Before I’d got around to taking the pictures so that I could add it to the web site it unfortunately broke down, a situation which required it to be returned to the repair shop in California. I still don’t know what the problem was, only that it was fixed by having the robot’s entire brain and body replaced! Now, though, it is back and has been wowing many school children at our workshops and earning its keep as a spectacular end to a number of robot parties.
How it works
Hexa has six legs, with toe, knee and hip joints on each. Its head is mounted on a motor that can spin all the way around, and it can walk in any direction. Usefully, it always looks where it is going, which is very handy when you’re driving it using an iPhone. When walking normally, Hexa is about 45 cm across and roughly 12cm tall. It also has a ‘marching’ gait where it stands up a bit higher and strides a bit, and a ‘cave’ gait, where the legs scooch up into two sets of three, making the robot only just a bit wider than its body. In this form, Hexa sort of scuttles forward and backwards. This amazing flexibility of its legs also allow Hexa to climb stairs, as long as they aren’t too tall or steep!
Hexa is able to tell which way up it is, and can also see objects and colours within about 0.5m of its eye. It has a decent quality video and still camera too, and can stream video from the robot via the app to a projector.
Like the Sphero robots, Hexa supports wireless charging, so one could program it to go on patrol returning to its charging pad every once in a while for a quick top-up.
It runs ‘skills’, programmed in an AI language called Golang. Hexa’s standard skill set includes an obstacle avoidance program, where it turns away when it approaches within 0.5m of an obstacle. Hexa is great at ‘bullfighting’, where it reacts to red things that are waved close by. It also has a brilliant dance skill, with over 20 pre-programmed moves that can be selected in sequence by tapping different numbered buttons. If you want to have a go, there’s a free software Hexa simulator that you can use to develop them. This requires a PC or Mac – sadly there isn’t (yet) an iOS app for that.
Hexa is also expandable.
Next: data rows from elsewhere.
Calculated properties

MS1 predicts that YScIn2N4 (Pmm2) (remark: doubtful) has a hole mass (harmonic mean over directions) of 0.650 m_e.
SG4 predicts that Zn3STe2 (Cmc2_1) has a hole mass (harmonic mean over directions) of 0.321 m_e.
DFT-LDA gives Ba2CaPbTe4 (P2/m) a hole mass (harmonic mean over directions) of 0.481 m_e.
r2SCAN+D3(BJ) gives magnesium fluorotitanate (Fm-3m) (remark: doubtful) a hole mass (harmonic mean over directions) of 3.069 m_e.
GGA-PBEsol predicts that Al7P4As3 (R3m) has a hole mass (harmonic mean over directions) of 0.306 m_e, a shear modulus (Hill average) of 43.01 GPa, a Young's modulus (Hill average) of 109.5 GPa, an elastic constant C11 of 146.2 GPa and an elastic constant C12 of 51.97 GPa.
WC predicts that ordered Mg0.5Hg0.5O (R-3m) has a hole mass (harmonic mean over directions) of 1.307 m_e.
GGA-PBEsol predicts that NaSrSCl (R3m) (remark: doubtful) has a hole mass (harmonic mean over directions) of 1.473 m_e.
r2SCAN meta-GGA predicts that In3BP3Sb (Amm2) has a hole mass (harmonic mean over directions) of 0.119 m_e.
HISS gives ordered Sr3Si0.5Ge0.5O (Imm2) a hole mass (harmonic mean over directions) of 0.144 m_e, a highest zone-centre vibration of the computed cell of 361.6 cm⁻¹ and an energy of mixing from Sr3SiO and Sr3GeO in the Imma structure of 0.060 meV/atom.
DFT-LDA gives ordered CaCd0.5Zn0.5O2 (I-42m) a hole mass (harmonic mean over directions) of 2.273 m_e.
r2SCAN meta-GGA predicts that YNbO4 (P2/c) has a hole mass (harmonic mean over directions) of 1.776 m_e.
r2SCAN meta-GGA gives CaMg3Ta2N6 (P1) (remark: doubtful) a hole mass (harmonic mean over directions) of 2.465 m_e.
HISS gives Ba2Cu2HfS5 (C2/m) a hole mass (harmonic mean over directions) of 0.556 m_e.
r2SCAN+SOC predicts that K3AlP2 (Ibam) has a hole mass (harmonic mean over directions) of 1.103 m_e.
DFT-LDA predicts that Ga2CS (P-4m2) has a hole mass (harmonic mean over directions) of 0.310 m_e.
vdW-DF2 gives LuMgNO (P4/mmm) a hole mass (harmonic mean over directions) of 0.268 m_e.
r2SCAN meta-GGA predicts that Rb2MnF5Br (I4mm) has a hole mass (harmonic mean over directions) of 1.760 m_e and a largest spin moment on one atom of 2.623 μB.
GGA-PBEsol predicts that Sr2ZnO3 (Imm2) (remark: doubtful) has a hole mass (harmonic mean over directions) of 2.590 m_e.
SOGGA11 gives CaAlGaSe4 (Ama2) (remark: doubtful) a hole mass (harmonic mean over directions) of 0.618 m_e.
DFT-LDA gives YAgS2 (P-42_1m) a hole mass (harmonic mean over directions) of 0.612 m_e.
SCAN+rVV10 predicts that Be2PdO4 (Cmmm) has a hole mass (harmonic mean over directions) of 2.021 m_e.
HISS predicts that Cu2CdSiSeSTe2 (P1) has a hole mass (harmonic mean over directions) of 0.306 m_e, a shear modulus (Hill average) of 27.10 GPa, a Young's modulus (Hill average) of 70.75 GPa, a highest zone-centre vibration of the computed cell of 482.8 cm⁻¹, an energy of mixing from Cu2CdSiS2Te2 and Cu2CdSiSe2Te2 in the C2 structure of 0.716 meV/atom and a Poisson's ratio (Hill average) of 0.305.
HSE06 hybrid DFT predicts that Li2HgSiS2Se2 (Fmm2) (remark: doubtful) has a hole mass (harmonic mean over directions) of 0.965 m_e.
HISS predicts that Ba2Ag2Cd2S5 (C2/m) has a hole mass (harmonic mean over directions) of 0.601 m_e.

Its head can be replaced by a 3D printed part to carry extra sensors and so on. The coolest project that I’ve come across so far is a mobile plant nursery. To do this, its head is replaced by one that can carry a small flowerpot, and a moisture sensor is connected to the expansion port situated under the head shell. This allows Hexa to carry the plant to where there is the right amount of moisture in the air for the plant!